Yurakucho Sukiyabashi Crossing at evening rush

Stand at the southwest corner — the Sony Building side — and watch the cycle: when the lights go green, four streams of office workers cross simultaneously, neon from Ginza on one side, the Yurakucho Mullion department store on the other. Visually it’s 80% of Shibuya Scramble; tourist-density is 5%.
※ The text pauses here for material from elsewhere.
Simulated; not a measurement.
{"formula": "Pd2ZnAl3", "space_group": "P4/mmm", "property": "Bader charges", "method": {"name": "r²SCAN, with Bader's analysis of the density", "program": "our DFT code", "known_error": "In our tests on over 100 crystals, our DFT code's and VASP's mean charges of an element differed by 0.01 e in the median, and by about 0.3 e at most, in perchlorates, where our DFT code's match a calculation with all the electrons."}, "notes": ["Sites are numbered by element in the order of the structure's list, and are given only where an element's atoms differ by 0.05 e or more.", "A Bader charge is not an oxidation state: in a salt it's usually smaller, and in an alloy it also counts how the atoms share the space.", "Our own script averages the atoms' charges, and gives any maximum of the density on a bond between two like atoms of a non-metal or metalloid to those atoms.", "Electrons between the atoms, as in an electride, count as an atom's unless the density has a maximum there."], "values": {"mean_charges_e": {"Pd": -1.88, "Zn": -0.62, "Al": 1.46}, "charges_of_unlike_sites_e": {"Al1": 1.65, "Al2": 1.36}, "mean_basin_volumes_Å3": {"Pd": 22.5, "Zn": 16.3, "Al": 8.4}}, "structure": {"cell": {"a": 3.187, "c": 8.525}, "sites": [["Pd", "2g", 0, 0, 0.326], ["Zn", "1a", 0, 0, 0], ["Al", "1d", 0.5, 0.5, 0.5], ["Al", "2h", 0.5, 0.5, 0.1691]], "relaxed_in": "r²SCAN", "starting_structure": "a calculated one from the Alexandria database"}, "ground_state": {"method": "r²SCAN", "program": "our DFT code", "energy_above_hull_meV_per_atom": 83, "magnetic_order": "none"}, "run_times": {"this_property": ["Our DFT code, r²SCAN single point with Bader charges (6 atoms, 968 k-points): 14 s on 4 vCPUs (AMD EPYC)."]}}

The under-tracks Yurakucho Sanchoku Inshokugai izakaya alley runs along the JR Yamanote viaduct east toward Hibiya — wood-counter yakitori, beer-and-nikomi joints, salarymen ten-deep at 19:00. Photographable, eatable, no English menu but pointing works.

How to Get There

Getting There

  1. 1
    Take JR Yamanote/Keihin-Tohoku Line → Yurakucho Station
    2 min¥150
  2. 2
    Exit Ginza-side and walk → Sukiyabashi Crossing
    3 minfree
  1. 1
    Take Tokyo Metro Hibiya Line → Hibiya
    12 min¥210
  2. 2
    Walk to Yurakucho → Sukiyabashi Crossing
    5 minfree

Tips

  • Weekday 18:00–20:00 is the moment. Friday best — full salaryman exodus, izakaya alley packed.
  • Eat in the under-tracks alley. Walk in, find an empty stool, point at what your neighbour’s eating. Beer + 3 yakitori = ¥1,500.
  • Imperial Hotel garden. 10 minutes walk; 1923 Frank Lloyd Wright lobby corner survives in the courtyard.
  • Pair with Ginza walk. Cross to Ginza for night-shopping after; the two together = a complete office-Tokyo evening.

FAQ

Is Sukiyabashi really like Shibuya?

In pedestrian volume yes — peak evening matches it within 10%. In tourist count, no — almost zero foreign visitors. The crossing is functional, not photographed.

Where exactly is the under-tracks izakaya alley?

Yurakucho Sanchoku Inshokugai runs east from Sukiyabashi along the JR viaduct, finishing near Hibiya. ~200m of stalls.

Do izakaya here speak English?

Mostly no. Pointing at menus, hand-up for ‘one more beer’, smile. Common foreign-friendly options: Imperial Hotel ground-floor bars (English), Ginza Lion beer hall (limited English).